* **DIRECTIONS**
Below are some lines of data. Return all of them as they are.

* **SUPPLIED INFORMATION**
▼

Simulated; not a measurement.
{"formula": "ThRu2P2", "space_group": "Pnma", "property": "Bader charges", "method": {"name": "r²SCAN, with Bader's analysis of the density", "program": "our DFT code", "known_error": "In our tests on over 100 crystals, our DFT code's and VASP's mean charges of an element differed by 0.01 e in the median, and by about 0.3 e at most, in perchlorates, where our DFT code's match a calculation with all the electrons."}, "notes": ["Sites are numbered by element in the order of the structure's list, and are given only where an element's atoms differ by 0.05 e or more.", "A Bader charge is not an oxidation state: in a salt it's usually smaller, and in an alloy it also counts how the atoms share the space.", "Our own script averages the atoms' charges, and gives any maximum of the density on a bond between two like atoms of a non-metal or metalloid to those atoms.", "The values leave out spin–orbit coupling."], "caution": "The crystal's structure or ground state is in some doubt; see the notes after the results.", "values": {"mean_charges_e": {"Th": 1.84, "Ru": -0.31, "P": -0.61}, "charges_of_unlike_sites_e": {"P1": -0.49, "P2": -0.73}, "mean_basin_volumes_Å3": {"Th": 19.9, "Ru": 16.0, "P": 15.1}}, "structure": {"cell": {"a": 7.553, "b": 4.154, "c": 10.477}, "sites": [["Th", "4c", 0.2343, 0.25, 0.1689], ["Ru", "4c", 0.1108, 0.25, 0.4506], ["Ru", "4c", 0.1317, 0.25, 0.8687], ["P", "4c", 0.4044, 0.25, 0.4696], ["P", "4c", 0.4695, 0.25, 0.8412]], "relaxed_in": "r²SCAN", "starting_structure": "a calculated one from the Materials Project"}, "ground_state": {"method": "r²SCAN", "program": "our DFT code", "energy_above_hull_meV_per_atom": 0, "magnetic_order": "none"}, "notes_on_the_results": {"notes": ["The remaining notes are on the crystal's structure and ground state.", "Learned potentials relaxed some other structures of this formula and put them higher, and DFT didn't calculate them, so one may still be lower.", "In r²SCAN, a gap as narrow as this crystal's is often half the real one, or less."]}, "run_times": {"this_property": ["Our DFT code, r²SCAN single point with Bader charges (20 atoms, 120 k-points): 60 s on 4 vCPUs (AMD EPYC)."]}}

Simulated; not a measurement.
{"formula": "V3Ga", "space_group": "Pm-3n", "property": "Bader charges", "method": {"name": "r²SCAN, with Bader's analysis of the density", "program": "our DFT code", "known_error": "In our tests on over 100 crystals, our DFT code's and VASP's mean charges of an element differed by 0.01 e in the median, and by about 0.3 e at most, in perchlorates, where our DFT code's match a calculation with all the electrons."}, "notes": ["A Bader charge is not an oxidation state: in a salt it's usually smaller, and in an alloy it also counts how the atoms share the space.", "Our own script averages the atoms' charges, and gives any maximum of the density on a bond between two like atoms of a non-metal or metalloid to those atoms.", "Electrons between the atoms, as in an electride, count as an atom's unless the density has a maximum there.", "The remaining notes are on the crystal's structure and ground state.", "r²SCAN can give a metal moments that are too large, or that the real one lacks, and can choose the wrong order."], "caution": "The crystal's structure or ground state is in some doubt; see the notes after the results.", "values": {"mean_charges_e": {"V": 0.4, "Ga": -1.2}, "mean_basin_volumes_Å3": {"V": 12.6, "Ga": 17.9}}, "structure": {"cell": {"a": 4.815}, "sites": [["V", "6c", 0.25, 0, 0.5], ["Ga", "2a", 0, 0, 0]], "relaxed_in": "r²SCAN", "starting_structure": "a calculated one from the Materials Project"}, "ground_state": {"method": "r²SCAN", "program": "our DFT code", "energy_above_hull_meV_per_atom": 0, "magnetic_order": "antiferromagnetic"}, "notes_on_the_results": {"notes": ["The remaining notes are on the crystal's structure and ground state.", "In its magnetic order, a distortion strains the crystal by up to 0.8% and shifts atoms by up to 0.05 Å, which is averaged out in the structure that is given."]}, "run_times": {"this_property": ["Our DFT code, r²SCAN single point with Bader charges (8 atoms, 864 k-points, spin-polarised): 59 s on 16 vCPUs (AMD EPYC)."]}}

▲

* **EXERCISE RESULT**
Simulated; not a measurement.
{"formula": "ThRu2P2", "space_group": "Pnma", "property": "Bader charges", "method": {"name": "r²SCAN, with Bader's analysis of the density", "program": "our DFT code", "known_error": "In our tests on over 100 crystals, our DFT code's and VASP's mean charges of an element differed by 0.01 e in the median, and by about 0.3 e at most, in perchlorates, where our DFT code's match a calculation with all the electrons."}, "notes": ["Sites are numbered by element in the order of the structure's list, and are given only where an element's atoms differ by 0.05 e or more.", "A Bader charge is not an oxidation state: in a salt it's usually smaller, and in an alloy it also counts how the atoms share the space.", "Our own script averages the atoms' charges, and gives any maximum of the density on a bond between two like atoms of a non-metal or metalloid to those atoms.", "The values leave out spin–orbit coupling."], "caution": "The crystal's structure or ground state is in some doubt; see the notes after the results.", "values": {"mean_charges_e": {"Th": 1.84, "Ru": -0.31, "P": -0.61}, "charges_of_unlike_sites_e": {"P1": -0.49, "P2": -0.73}, "mean_basin_volumes_Å3": {"Th": 19.9, "Ru": 16.0, "P": 15.1}}, "structure": {"cell": {"a": 7.553, "b": 4.154, "c": 10.477}, "sites": [["Th", "4c", 0.2343, 0.25, 0.1689], ["Ru", "4c", 0.1108, 0.25, 0.4506], ["Ru", "4c", 0.1317, 0.25, 0.8687], ["P", "4c", 0.4044, 0.25, 0.4696], ["P", "4c", 0.4695, 0.25, 0.8412]], "relaxed_in": "r²SCAN", "starting_structure": "a calculated one from the Materials Project"}, "ground_state": {"method": "r²SCAN", "program": "our DFT code", "energy_above_hull_meV_per_atom": 0, "magnetic_order": "none"}, "notes_on_the_results": {"notes": ["The remaining notes are on the crystal's structure and ground state.", "Learned potentials relaxed some other structures of this formula and put them higher, and DFT didn't calculate them, so one may still be lower.", "In r²SCAN, a gap as narrow as this crystal's is often half the real one, or less."]}, "run_times": {"this_property": ["Our DFT code, r²SCAN single point with Bader charges (20 atoms, 120 k-points): 60 s on 4 vCPUs (AMD EPYC)."]}}

Simulated; not a measurement.
{"formula": "V3Ga", "space_group": "Pm-3n", "property": "Bader charges", "method": {"name": "r²SCAN, with Bader's analysis of the density", "program": "our DFT code", "known_error": "In our tests on over 100 crystals, our DFT code's and VASP's mean charges of an element differed by 0.01 e in the median, and by about 0.3 e at most, in perchlorates, where our DFT code's match a calculation with all the electrons."}, "notes": ["A Bader charge is not an oxidation state: in a salt it's usually smaller, and in an alloy it also counts how the atoms share the space.", "Our own script averages the atoms' charges, and gives any maximum of the density on a bond between two like atoms of a non-metal or metalloid to those atoms.", "Electrons between the atoms, as in an electride, count as an atom's unless the density has a maximum there.", "The remaining notes are on the crystal's structure and ground state.", "r²SCAN can give a metal moments that are too large, or that the real one lacks, and can choose the wrong order."], "caution": "The crystal's structure or ground state is in some doubt; see the notes after the results.", "values": {"mean_charges_e": {"V": 0.4, "Ga": -1.2}, "mean_basin_volumes_Å3": {"V": 12.6, "Ga": 17.9}}, "structure": {"cell": {"a": 4.815}, "sites": [["V", "6c", 0.25, 0, 0.5], ["Ga", "2a", 0, 0, 0]], "relaxed_in": "r²SCAN", "starting_structure": "a calculated one from the Materials Project"}, "ground_state": {"method": "r²SCAN", "program": "our DFT code", "energy_above_hull_meV_per_atom": 0, "magnetic_order": "antiferromagnetic"}, "notes_on_the_results": {"notes": ["The remaining notes are on the crystal's structure and ground state.", "In its magnetic order, a distortion strains the crystal by up to 0.8% and shifts atoms by up to 0.05 Å, which is averaged out in the structure that is given."]}, "run_times": {"this_property": ["Our DFT code, r²SCAN single point with Bader charges (8 atoms, 864 k-points, spin-polarised): 59 s on 16 vCPUs (AMD EPYC)."]}}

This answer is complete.